We have examined originals or copies, certified or otherwise
identified to our satisfaction, of such documents, corporate records,
certificates and other instruments, and have conducted such other
investigations of fact and law, as we have deemed necessary or advisable for
the purposes of this opinion.
On the basis of the foregoing, we are of the opinion that the
Shares have been duly authorized and are validly issued, fully paid and
non-assessable.
We are members of the Bar of the State of New York and the
foregoing opinion is limited to the laws of the State of New York, the federal
laws of the United States of America and the General Corporation Law of the
State of Delaware.
We hereby consent to the filing of this opinion as an exhibit
to the Registration Statement.
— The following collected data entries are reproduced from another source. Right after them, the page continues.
Rough figures, taken from calculations and perturbed at random

Formula	Symmetry	System	Functional	Remark	Result
yttrium oxide (Y2O3)	Ia-3	zirconium–vacancy pair moving on the yttrium sublattice, bixbyite, doubly negative	approximate r2SCAN	-	migration barrier in all three dimensions 3.22 eV
3C-silicon carbide	F-43m	boron substitutional on silicon adjacent to a phosphorus substitutional on silicon	approximate HSE06	-	pairing energy for neutral defects (isolated defects minus complex) 2.21 eV
cubic diamond (carbon)	-	substitutional phosphorus atom adjacent to interstitial carbon	approximate HSE06	-	pairing energy for P(C)^{1+} + C(i)^{1+} -> (P(C)-C(i))^{2+} (isolated defects minus complex) 0.04 eV
aluminum nitride (AlN)	-	oxygen substitutional on nitrogen adjacent to an oxygen substitutional on nitrogen	approximate HSE06	-	pairing energy for neutral defects (isolated defects minus complex) 1.33 eV
monoclinic zirconia	P21/c	silicon substitutional on zirconium adjacent to an yttrium substitutional on zirconium	approximate HSE06	the host may rearrange around Si_Zr–Y_Zr(+1)	(1+/0) thermodynamic transition level above the valence band edge 1.11 eV
low quartz (silica)	-	aluminum substitutional on silicon adjacent to a boron substitutional on silicon	approximate HSE06	the host may rearrange around Al_Si–B_Si(+1)	pairing energy for Al(Si)^{0} + B(Si)^{1+} -> (Al(Si)-B(Si))^{1+} (isolated defects minus complex) 1.17 eV
silicon (Si)	-	substitutional boron atom adjacent to cobalt at an interstitial site	approximate HSE06	-	pairing energy for neutral defects (isolated defects minus complex) 1.52 eV
molybdenum disulfide (MoS2)	P63/mmc	C(i) diffusion, bulk 2H, net charge 0	approximate r2SCAN	-	migration barrier within the (0 0 1) plane 2.05 eV
lithium tantalate (LiTaO3)	R3c	H(i) diffusion, rhombohedral, singly positive	approximate r2SCAN	-	E_m along [1 -1 -1] 0.77 eV
gallium arsenide (GaAs)	-	copper substitutional on gallium adjacent to antisite gallium on the arsenic sublattice	approximate HSE06	Cu_Ga–Ga_As can rearrange into a lower defect	pairing energy for Cu(Ga)^{1-} + Ga(As)^{1-} -> (Cu(Ga)-Ga(As))^{2-} (isolated defects minus complex) 1 eV
gallium nitride (GaN)	-	lithium substitutional on gallium adjacent to a magnesium substitutional on gallium	approximate HSE06	-	pairing energy for Fermi energy at mid-gap (isolated defects minus complex) -0.65 eV
hafnium silicate (HfSiO4)	I41/amd	oxygen vacancy defect adjacent to hydrogen at an interstitial site	approximate HSE06	the atom fills the vacancy	pairing energy for Vac(O)^{0} + H(i)^{1+} -> (Vac(O)-H(i))^{1+} (isolated defects minus complex) 2.18 eV
ordered Hf0.5Zr0.5O2	Pc	nitrogen substitutional on oxygen adjacent to a titanium substitutional on hafnium, ordered arrangement of the alloy atoms	approximate HSE06	-	(1+/1-) thermodynamic transition level above the valence band edge 2.45 eV
disilicon dinitride oxide (Si2N2O)	Cmc21	antisite oxygen on the nitrogen sublattice adjacent to antisite oxygen on the nitrogen sublattice	approximate HSE06	the host may rearrange around O_N–O_N(0)	pairing energy for O(N)^{1-} + O(N)^{1+} -> (O(N)-O(N))^{0} (isolated defects minus complex) 2.18 eV
monoclinic hafnium oxide	-	sulfur substitutional on oxygen adjacent to a sulfur substitutional on oxygen	approximate HSE06	a level of S_O–S_O may be missing	pairing energy for Fermi energy at the conduction band edge (isolated defects minus complex) 0.3 eV
Sc2O3	Ia-3	Zr migration by the vacancy mechanism, bixbyite, on Sc's site, paired with a vacancy of Sc, charge -2	approximate r2SCAN	-	migration barrier in all three dimensions 2.95 eV
zinc-blende Si0.5Ge0.5	-	phosphorus substitutional on silicon adjacent to a silicon vacancy defect, ordered arrangement of the alloy atoms	approximate HSE06	P_Si–v_Si(-1) can rearrange into a lower defect; P_Si–v_Si can rearrange into a lower defect	(0/1-) thermodynamic transition level above the valence band edge 0.49 eV
tin dioxide (SnO2)	P42/mnm	magnesium–vacancy pair moving on the tin sublattice, rutile, net charge -6	approximate r2SCAN	r2SCAN's barrier changed by -0.51 eV from the smaller supercell to the larger, so it may not be converged in the cell's size; The guest and the vacancy have formal charges of one sign, so they may repel, and be kept together only by the definition; In r2SCAN a form with the empty site further from the guest, or the host further rearranged, lies up to 1.0 eV below the lowest compact form; In r2SCAN, at the lowest form, a mostly filled level lies 0.35 eV above the host's conduction edge, so with that method's gap the defect may not hold this charge there	migration barrier in all three dimensions 2.21 eV
α-alumina	-	carbon substitutional on oxygen adjacent to a carbon substitutional on oxygen	approximate HSE06	C_O–C_O(+8) may not be converged; the host may rearrange around C_O–C_O(+8); C_O(+4) may not be converged; a level of C_O–C_O may be missing	pairing energy for C(O)^{4+} + C(O)^{4+} -> (C(O)-C(O))^{8+} (isolated defects minus complex) -1.75 eV
hexagonal germanium dioxide	-	aluminum substitutional on germanium adjacent to an oxygen vacancy defect	approximate HSE06	-	pairing energy for neutral defects (isolated defects minus complex) 1.93 eV
boron arsenide (BAs)	F-43m	Hf(i) diffusion, zinc-blende, net charge 0	approximate r2SCAN	-	migration barrier in all three dimensions 2.58 eV
YAG (Y3Al5O12)	Ia-3d	Ta(i) diffusion, garnet, doubly positive, unpaired electrons: 1	approximate r2SCAN	By the program's test, r2SCAN's top is a crossing of two electronic states, and not a smooth saddle	migration barrier in all three dimensions 1.74 eV
aluminum arsenide (AlAs)	-	magnesium–vacancy pair moving on the aluminum sublattice, net charge -4	approximate r2SCAN	The guest and the vacancy have formal charges of one sign, so they may repel, and be kept together only by the definition; In r2SCAN a form with the empty site further from the guest, or the host further rearranged, lies up to 0.3 eV below the lowest compact form; The r2SCAN search in 216 sites also met a path whose top is at only about 1.5 eV	migration barrier in all three dimensions 1.9 eV
c-boron nitride	-	carbon substitutional on boron adjacent to an oxygen substitutional on nitrogen	approximate HSE06	-	(0/1-) thermodynamic transition level above the valence band edge 5.93 eV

In addition, we consent to the reference to us
under the caption "Validity of Common Stock" in the Prospectus constituting a
part of the Registration Statement.
Very truly yours,
/s/ DAVIS POLK & WARDWELL
-------------------------
EXHIBIT 23.1
[KPMG Peat Marwick Letterhead LLP]
CONSENT OF INDEPENDENT ACCOUNTANTS
Board of Directors
CVS Corporation
We hereby consent to the use of our audit reports dated
February 9, 1998 on the consolidated financial statements of CVS Corporation
and subsidiaries as of December 31, 1997 and 1996, and for each of the years
in the three-year period then ended, such reports appearing and incorporated
by reference in the Annual Report on Form 10-K of CVS Corporation for the year
ended December 31, 1997, incorporated by reference in this Registration
Statement on Form S-3MEF.
We consent to the reference to our firm under the headings
"Selected Historical Consolidated Financial and Operating Data" and "Experts"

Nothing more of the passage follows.